### Instructions for the task
Take the data below. Output it exactly from its first line through the line containing "In -2.997 7.699 -10.356".
== Record set
Relaxed structures: In2AlNP2

In In2AlNP2, one N atom in 4 (next to 4 In) was replaced by C or S. All runs used one cell of 24 atoms, in which the atoms and the lattice relaxed.

In2AlNP2 (P1), relaxed in r2SCAN (VASP):
24
Lattice="0.0009 7.6993 0 2.2457 3.8499 -6.3372 -7.7383 -1.9257 -6.2945" pbc="T T T"
In -5.415 1.923 -12.395
In -5.414 5.773 -12.395
N -5.057 3.848 -11.222
N -5.057 7.698 -11.222
In -2.997 3.849 -10.356
In -2.997 7.699 -10.356
N -2.428 5.774 -9.225
N -2.428 9.624 -9.225
Al -0.632 5.774 -8.557
Al -0.632 9.624 -8.557
P -6.179 1.92 -8.126
P -6.179 5.77 -8.126
In -3.784 1.929 -7.517
In -3.783 5.779 -7.517
P -0.093 3.849 -7.203
P -0.092 7.699 -7.203
P -3.64 3.853 -5.973
P -3.64 7.703 -5.973
Al -1.459 3.85 -5.295
Al -1.459 7.7 -5.295
P -1.25 1.925 -3.989
P -1.249 5.775 -3.989
In 1.165 5.771 -3.337
In 1.166 9.62 -3.337

In2AlNP2 (P1), relaxed in PBEsol (GPAW):
24
Lattice="-0.0001 7.6678 0.0002 2.241 3.8337 -6.3218 -7.707 -1.917 -6.2736" pbc="T T T"
In -5.384 1.917 -12.35
In -5.384 5.751 -12.35
N -5.037 3.834 -11.188
N -5.037 7.668 -11.188
In -2.989 3.834 -10.326
In -2.989 7.667 -10.326
N -2.433 5.75 -9.213
N -2.433 9.584 -9.213
Al -0.628 5.75 -8.536
Al -0.628 9.584 -8.536
P -6.154 1.918 -8.094
P -6.154 5.752 -8.093
In -3.763 1.917 -7.499
In -3.763 5.751 -7.499
P -0.072 3.833 -7.187
P -0.072 7.667 -7.187
P -3.633 3.834 -5.955
P -3.633 7.668 -5.954
Al -1.444 3.833 -5.285
Al -1.444 7.667 -5.285
P -1.238 1.916 -3.973
P -1.238 5.75 -3.973
In 1.167 5.752 -3.327
In 1.167 9.586 -3.327

C substituting for N (next to 4 In) in In2AlNP2 (P1), 1 in 4, relaxed in r2SCAN (VASP):
24
Lattice="-0.0013 7.6155 -0.0003 2.2906 3.8077 -6.4154 -7.7147 -1.9023 -6.3078" pbc="T T T"
In -5.35 1.938 -12.453
In -5.343 5.682 -12.451
C -5.003 3.81 -11.286
N -5 7.618 -11.296
In -2.941 7.617 -10.451
In -2.96 3.807 -10.448
In -6.496 7.618 -9.71
N -2.356 5.731 -9.296
N -2.377 9.5 -9.298
Al -0.571 5.719 -8.625
Al -0.596 9.512 -8.63
P -6.172 1.922 -8.133
P -6.169 5.7 -8.132
In -3.748 1.895 -7.614
In -3.739 5.72 -7.615
P -0.053 3.799 -7.274
P -0.026 7.626 -7.27
P -3.623 3.807 -6.019
P -3.603 7.616 -6.004
Al -1.414 3.812 -5.356
Al -1.398 7.61 -5.365
P -1.228 1.903 -4.013
P -1.261 5.713 -3.996
In 1.198 5.713 -3.431

C substituting for N (next to 4 In) in In2AlNP2 (P1), 1 in 4, relaxed in PBEsol (GPAW):
24
Lattice="-0.0022 7.5756 -0.0009 2.2842 3.788 -6.4057 -7.6814 -1.891 -6.2931" pbc="T T T"
In -5.32 1.926 -12.417
In -5.312 5.658 -12.414
C -4.977 3.792 -11.266
N -4.981 7.58 -11.273
In -2.951 3.788 -10.422
In -2.936 7.577 -10.429
In -6.462 7.581 -9.683
N -2.362 5.7 -9.292
N -2.385 9.452 -9.295
Al -0.567 5.689 -8.616
Al -0.596 9.464 -8.62
P -6.15 1.919 -8.105
P -6.147 5.668 -8.105
In -3.729 1.884 -7.603
In -3.72 5.692 -7.605
P -0.028 3.779 -7.268
P 0 7.587 -7.267
P -3.617 3.788 -6.006
P -3.597 7.576 -5.988
Al -1.397 3.793 -5.355
Al -1.378 7.57 -5.368
P -1.216 1.892 -4.002
P -1.249 5.684 -3.984
In 1.199 5.683 -3.426

S substituting for N (next to 4 In) in In2AlNP2 (P1), 1 in 4, relaxed in r2SCAN (VASP):
24
Lattice="-0.0028 7.8895 0.0024 2.2461 3.942 -6.3778 -7.8821 -1.9715 -6.3852" pbc="T T T"
In -5.621 6.172 -12.663
In -5.647 9.608 -12.654
S -5.147 3.949 -11.356
N -5.204 7.886 -11.332
In -3.103 7.888 -10.394
In -2.711 3.951 -10.291
N -2.441 5.921 -9.255
N -2.485 9.861 -9.267
Al -0.647 5.93 -8.616
Al -0.705 9.84 -8.621
P -6.305 1.944 -8.25
P -6.299 5.946 -8.229
In -3.886 1.999 -7.591
In -3.864 5.889 -7.587
P -0.173 3.922 -7.297
P -0.142 7.9 -7.291
P -3.698 7.891 -6.104
P -3.75 3.94 -6.036
Al -1.545 3.922 -5.361
Al -1.517 7.903 -5.371
P -1.286 1.966 -4.052
P -1.358 5.914 -4.074
In 1.14 9.854 -3.365
In 0.951 5.924 -3.152

S substituting for N (next to 4 In) in In2AlNP2 (P1), 1 in 4, relaxed in PBEsol (GPAW):
24
Lattice="-0.0025 7.8627 0.0025 2.243 3.9286 -6.358 -7.8411 -1.9652 -6.3551" pbc="T T T"
In -5.575 6.151 -12.601
In -5.605 9.575 -12.594
S -5.119 3.935 -11.305
N -5.166 7.859 -11.278
In -3.084 7.861 -10.355
In -2.697 3.937 -10.255
N -2.44 5.909 -9.237
N -2.484 9.818 -9.249
Al -0.636 5.912 -8.589
Al -0.693 9.804 -8.595
P -6.268 1.935 -8.206
P -6.261 5.93 -8.182
In -3.857 1.995 -7.565
In -3.833 5.865 -7.561
P -0.153 3.908 -7.28
P -0.116 7.874 -7.266
P -3.688 7.864 -6.085
P -3.736 3.926 -6.01
Al -1.501 7.877 -5.354
Al -1.523 3.907 -5.346
P -1.348 5.894 -4.059
P -1.271 1.959 -4.033
In 1.142 9.82 -3.35
In 0.951 5.906 -3.133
====
### Exercise result
Relaxed structures: In2AlNP2

In In2AlNP2, one N atom in 4 (next to 4 In) was replaced by C or S. All runs used one cell of 24 atoms, in which the atoms and the lattice relaxed.

In2AlNP2 (P1), relaxed in r2SCAN (VASP):
24
Lattice="0.0009 7.6993 0 2.2457 3.8499 -6.3372 -7.7383 -1.9257 -6.2945" pbc="T T T"
In -5.415 1.923 -12.395
In -5.414 5.773 -12.395
N -5.057 3.848 -11.222
N -5.057 7.698 -11.222
In -2.997 3.849 -10.356
In -2.997 7.699 -10.356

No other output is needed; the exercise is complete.